* [Required work]: The expected answer is the set of lines in the data below between the line holding "Task: estimate the r2SCAN result for Ir3Co" and the line holding "2. CeRhIn5 (P4/mmm): PBEsol", inclusive, written out exactly.

* [The records]:
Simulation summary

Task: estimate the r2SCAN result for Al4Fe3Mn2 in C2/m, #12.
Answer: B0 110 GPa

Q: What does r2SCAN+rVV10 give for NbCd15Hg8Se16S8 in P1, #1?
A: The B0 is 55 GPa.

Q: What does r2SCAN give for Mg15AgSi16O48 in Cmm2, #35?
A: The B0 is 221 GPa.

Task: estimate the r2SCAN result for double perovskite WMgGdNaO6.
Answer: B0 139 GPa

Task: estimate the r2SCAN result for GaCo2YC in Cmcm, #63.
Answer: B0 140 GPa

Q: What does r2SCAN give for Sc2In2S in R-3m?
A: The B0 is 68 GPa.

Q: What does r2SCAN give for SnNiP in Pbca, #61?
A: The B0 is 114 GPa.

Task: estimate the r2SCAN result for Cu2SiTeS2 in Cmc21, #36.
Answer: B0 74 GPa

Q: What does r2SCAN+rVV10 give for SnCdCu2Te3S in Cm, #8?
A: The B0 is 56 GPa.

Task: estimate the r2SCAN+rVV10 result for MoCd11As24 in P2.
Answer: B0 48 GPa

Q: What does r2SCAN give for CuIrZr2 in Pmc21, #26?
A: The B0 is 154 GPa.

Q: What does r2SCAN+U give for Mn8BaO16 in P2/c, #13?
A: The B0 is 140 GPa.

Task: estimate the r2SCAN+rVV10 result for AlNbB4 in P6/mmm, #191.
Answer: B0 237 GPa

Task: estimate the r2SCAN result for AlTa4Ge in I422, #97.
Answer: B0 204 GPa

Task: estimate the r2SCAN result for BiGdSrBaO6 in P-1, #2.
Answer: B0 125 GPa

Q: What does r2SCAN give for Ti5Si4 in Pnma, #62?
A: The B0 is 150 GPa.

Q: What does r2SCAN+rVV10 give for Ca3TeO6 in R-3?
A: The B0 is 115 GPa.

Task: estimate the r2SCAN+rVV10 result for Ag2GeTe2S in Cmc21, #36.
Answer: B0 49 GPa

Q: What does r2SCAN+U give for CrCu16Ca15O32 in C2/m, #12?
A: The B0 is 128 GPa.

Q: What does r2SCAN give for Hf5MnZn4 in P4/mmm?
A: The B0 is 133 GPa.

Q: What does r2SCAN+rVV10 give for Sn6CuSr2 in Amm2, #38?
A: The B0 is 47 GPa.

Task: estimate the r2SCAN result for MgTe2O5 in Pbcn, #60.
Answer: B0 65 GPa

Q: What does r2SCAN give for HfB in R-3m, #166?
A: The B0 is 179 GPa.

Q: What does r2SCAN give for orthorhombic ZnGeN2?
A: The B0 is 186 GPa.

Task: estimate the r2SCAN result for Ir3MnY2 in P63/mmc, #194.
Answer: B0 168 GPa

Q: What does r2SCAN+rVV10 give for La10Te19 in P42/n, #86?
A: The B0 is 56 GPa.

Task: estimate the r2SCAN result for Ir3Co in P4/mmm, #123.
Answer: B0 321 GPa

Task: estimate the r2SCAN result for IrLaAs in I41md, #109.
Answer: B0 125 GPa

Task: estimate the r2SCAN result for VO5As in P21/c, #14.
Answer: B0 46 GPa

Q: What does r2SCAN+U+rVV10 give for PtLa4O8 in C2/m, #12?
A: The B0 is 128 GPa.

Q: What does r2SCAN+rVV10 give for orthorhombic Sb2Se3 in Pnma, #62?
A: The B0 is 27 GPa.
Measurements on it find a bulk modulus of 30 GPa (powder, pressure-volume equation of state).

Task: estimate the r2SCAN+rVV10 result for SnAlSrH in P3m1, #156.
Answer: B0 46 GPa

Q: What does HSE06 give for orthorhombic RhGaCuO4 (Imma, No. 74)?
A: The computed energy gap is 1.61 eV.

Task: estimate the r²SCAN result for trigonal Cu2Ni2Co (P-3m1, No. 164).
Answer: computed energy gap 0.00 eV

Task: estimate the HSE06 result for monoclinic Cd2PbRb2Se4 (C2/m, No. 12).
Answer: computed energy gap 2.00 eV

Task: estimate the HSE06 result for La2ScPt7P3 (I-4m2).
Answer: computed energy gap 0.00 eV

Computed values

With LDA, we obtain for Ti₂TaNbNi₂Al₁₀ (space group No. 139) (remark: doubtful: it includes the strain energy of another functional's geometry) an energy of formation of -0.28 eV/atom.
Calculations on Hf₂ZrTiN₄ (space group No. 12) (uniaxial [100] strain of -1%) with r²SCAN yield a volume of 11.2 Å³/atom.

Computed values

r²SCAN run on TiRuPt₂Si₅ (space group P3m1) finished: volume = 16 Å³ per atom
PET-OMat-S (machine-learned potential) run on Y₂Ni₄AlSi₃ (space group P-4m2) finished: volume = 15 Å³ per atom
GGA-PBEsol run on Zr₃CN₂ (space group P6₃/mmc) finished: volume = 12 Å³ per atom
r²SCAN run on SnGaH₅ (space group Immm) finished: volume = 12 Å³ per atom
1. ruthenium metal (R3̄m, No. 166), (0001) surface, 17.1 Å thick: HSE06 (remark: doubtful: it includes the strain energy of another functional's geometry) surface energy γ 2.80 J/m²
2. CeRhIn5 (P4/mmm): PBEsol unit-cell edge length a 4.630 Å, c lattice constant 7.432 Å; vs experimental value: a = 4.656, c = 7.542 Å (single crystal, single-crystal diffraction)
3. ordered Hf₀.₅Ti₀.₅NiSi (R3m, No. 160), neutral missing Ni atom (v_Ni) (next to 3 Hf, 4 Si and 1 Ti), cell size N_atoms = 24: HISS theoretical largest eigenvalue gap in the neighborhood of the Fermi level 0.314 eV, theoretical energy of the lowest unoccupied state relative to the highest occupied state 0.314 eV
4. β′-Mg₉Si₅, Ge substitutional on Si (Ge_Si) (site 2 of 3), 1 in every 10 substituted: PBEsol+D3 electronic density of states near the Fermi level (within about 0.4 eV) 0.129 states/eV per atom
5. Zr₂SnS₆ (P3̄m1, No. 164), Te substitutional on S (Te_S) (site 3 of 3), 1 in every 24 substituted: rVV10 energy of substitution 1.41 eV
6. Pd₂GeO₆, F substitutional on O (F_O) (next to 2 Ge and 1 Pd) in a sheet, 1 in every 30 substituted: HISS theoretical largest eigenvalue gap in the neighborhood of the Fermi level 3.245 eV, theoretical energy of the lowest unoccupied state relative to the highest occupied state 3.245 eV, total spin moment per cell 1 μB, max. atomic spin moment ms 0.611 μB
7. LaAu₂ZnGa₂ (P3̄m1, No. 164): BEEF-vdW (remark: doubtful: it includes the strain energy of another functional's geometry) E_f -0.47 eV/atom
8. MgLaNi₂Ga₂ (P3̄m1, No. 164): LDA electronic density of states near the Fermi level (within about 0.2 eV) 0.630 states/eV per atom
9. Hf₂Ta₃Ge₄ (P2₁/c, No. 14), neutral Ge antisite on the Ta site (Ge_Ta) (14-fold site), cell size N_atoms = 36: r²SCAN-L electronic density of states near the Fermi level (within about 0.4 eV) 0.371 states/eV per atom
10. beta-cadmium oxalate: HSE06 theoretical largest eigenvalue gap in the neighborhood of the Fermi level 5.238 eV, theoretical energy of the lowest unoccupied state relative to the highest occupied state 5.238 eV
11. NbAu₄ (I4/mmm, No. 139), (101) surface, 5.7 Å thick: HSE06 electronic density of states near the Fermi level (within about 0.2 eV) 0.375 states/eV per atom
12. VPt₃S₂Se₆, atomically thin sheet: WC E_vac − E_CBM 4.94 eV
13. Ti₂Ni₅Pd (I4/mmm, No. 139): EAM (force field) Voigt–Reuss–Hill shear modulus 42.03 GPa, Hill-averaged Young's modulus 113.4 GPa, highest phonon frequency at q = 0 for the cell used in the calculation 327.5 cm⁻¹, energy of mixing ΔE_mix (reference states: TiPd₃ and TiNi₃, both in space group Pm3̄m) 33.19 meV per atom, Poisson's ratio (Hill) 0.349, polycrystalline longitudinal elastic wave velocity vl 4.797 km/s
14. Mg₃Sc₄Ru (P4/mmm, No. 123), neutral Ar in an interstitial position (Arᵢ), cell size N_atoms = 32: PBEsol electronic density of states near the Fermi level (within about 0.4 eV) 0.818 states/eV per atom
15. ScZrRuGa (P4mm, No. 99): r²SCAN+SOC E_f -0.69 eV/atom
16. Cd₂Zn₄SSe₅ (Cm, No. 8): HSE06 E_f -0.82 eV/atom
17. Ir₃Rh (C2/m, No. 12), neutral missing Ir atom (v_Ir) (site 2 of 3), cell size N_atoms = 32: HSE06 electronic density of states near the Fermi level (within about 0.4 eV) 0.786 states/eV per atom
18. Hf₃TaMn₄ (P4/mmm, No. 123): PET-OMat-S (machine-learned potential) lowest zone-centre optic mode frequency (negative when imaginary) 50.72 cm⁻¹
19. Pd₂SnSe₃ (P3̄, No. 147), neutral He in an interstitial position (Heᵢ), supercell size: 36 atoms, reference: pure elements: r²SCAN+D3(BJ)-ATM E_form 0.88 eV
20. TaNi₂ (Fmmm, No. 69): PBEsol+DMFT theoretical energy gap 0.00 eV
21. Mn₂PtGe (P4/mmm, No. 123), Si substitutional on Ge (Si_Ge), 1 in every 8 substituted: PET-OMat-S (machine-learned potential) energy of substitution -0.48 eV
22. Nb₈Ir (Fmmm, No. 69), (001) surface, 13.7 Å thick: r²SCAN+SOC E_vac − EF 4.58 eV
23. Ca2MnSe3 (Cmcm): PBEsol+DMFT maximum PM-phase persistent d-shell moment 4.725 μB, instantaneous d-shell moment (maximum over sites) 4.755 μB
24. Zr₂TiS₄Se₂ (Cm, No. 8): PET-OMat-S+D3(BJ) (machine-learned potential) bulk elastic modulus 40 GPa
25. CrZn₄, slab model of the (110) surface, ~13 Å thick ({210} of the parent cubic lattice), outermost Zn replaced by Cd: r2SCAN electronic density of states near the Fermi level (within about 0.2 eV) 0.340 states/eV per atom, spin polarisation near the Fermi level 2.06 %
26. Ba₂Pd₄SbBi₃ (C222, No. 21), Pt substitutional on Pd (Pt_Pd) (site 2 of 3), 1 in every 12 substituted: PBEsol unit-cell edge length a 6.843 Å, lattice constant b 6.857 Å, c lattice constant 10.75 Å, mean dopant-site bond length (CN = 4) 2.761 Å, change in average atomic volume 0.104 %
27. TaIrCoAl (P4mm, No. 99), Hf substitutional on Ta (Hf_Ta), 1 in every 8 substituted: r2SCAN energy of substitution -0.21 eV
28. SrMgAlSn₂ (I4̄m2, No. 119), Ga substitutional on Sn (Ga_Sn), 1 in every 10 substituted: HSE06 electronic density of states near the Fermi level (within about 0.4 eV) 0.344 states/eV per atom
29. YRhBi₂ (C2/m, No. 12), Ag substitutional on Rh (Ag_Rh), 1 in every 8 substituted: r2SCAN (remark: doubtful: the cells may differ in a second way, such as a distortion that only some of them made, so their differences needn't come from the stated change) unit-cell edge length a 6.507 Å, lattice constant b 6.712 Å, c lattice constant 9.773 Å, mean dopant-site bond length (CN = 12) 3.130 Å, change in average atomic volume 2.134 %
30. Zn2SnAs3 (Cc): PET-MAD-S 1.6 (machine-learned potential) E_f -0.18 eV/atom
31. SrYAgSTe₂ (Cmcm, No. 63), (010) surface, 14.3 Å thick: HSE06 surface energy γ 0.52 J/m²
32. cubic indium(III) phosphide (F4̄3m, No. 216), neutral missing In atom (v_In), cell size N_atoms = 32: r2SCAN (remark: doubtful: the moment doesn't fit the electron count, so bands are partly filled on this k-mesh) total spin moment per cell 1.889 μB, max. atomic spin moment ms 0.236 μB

* [Result of this exercise]:
Task: estimate the r2SCAN result for Ir3Co in P4/mmm, #123.
Answer: B0 321 GPa

Task: estimate the r2SCAN result for IrLaAs in I41md, #109.
Answer: B0 125 GPa

Task: estimate the r2SCAN result for VO5As in P21/c, #14.
Answer: B0 46 GPa

Q: What does r2SCAN+U+rVV10 give for PtLa4O8 in C2/m, #12?
A: The B0 is 128 GPa.

Q: What does r2SCAN+rVV10 give for orthorhombic Sb2Se3 in Pnma, #62?
A: The B0 is 27 GPa.
Measurements on it find a bulk modulus of 30 GPa (powder, pressure-volume equation of state).

Task: estimate the r2SCAN+rVV10 result for SnAlSrH in P3m1, #156.
Answer: B0 46 GPa

Q: What does HSE06 give for orthorhombic RhGaCuO4 (Imma, No. 74)?
A: The computed energy gap is 1.61 eV.

Task: estimate the r²SCAN result for trigonal Cu2Ni2Co (P-3m1, No. 164).
Answer: computed energy gap 0.00 eV

Task: estimate the HSE06 result for monoclinic Cd2PbRb2Se4 (C2/m, No. 12).
Answer: computed energy gap 2.00 eV

Task: estimate the HSE06 result for La2ScPt7P3 (I-4m2).
Answer: computed energy gap 0.00 eV

Computed values

With LDA, we obtain for Ti₂TaNbNi₂Al₁₀ (space group No. 139) (remark: doubtful: it includes the strain energy of another functional's geometry) an energy of formation of -0.28 eV/atom.
Calculations on Hf₂ZrTiN₄ (space group No. 12) (uniaxial [100] strain of -1%) with r²SCAN yield a volume of 11.2 Å³/atom.

Computed values

r²SCAN run on TiRuPt₂Si₅ (space group P3m1) finished: volume = 16 Å³ per atom
PET-OMat-S (machine-learned potential) run on Y₂Ni₄AlSi₃ (space group P-4m2) finished: volume = 15 Å³ per atom
GGA-PBEsol run on Zr₃CN₂ (space group P6₃/mmc) finished: volume = 12 Å³ per atom
r²SCAN run on SnGaH₅ (space group Immm) finished: volume = 12 Å³ per atom
1. ruthenium metal (R3̄m, No. 166), (0001) surface, 17.1 Å thick: HSE06 (remark: doubtful: it includes the strain energy of another functional's geometry) surface energy γ 2.80 J/m²
2. CeRhIn5 (P4/mmm): PBEsol unit-cell edge length a 4.630 Å, c lattice constant 7.432 Å; vs experimental value: a = 4.656, c = 7.542 Å (single crystal, single-crystal diffraction)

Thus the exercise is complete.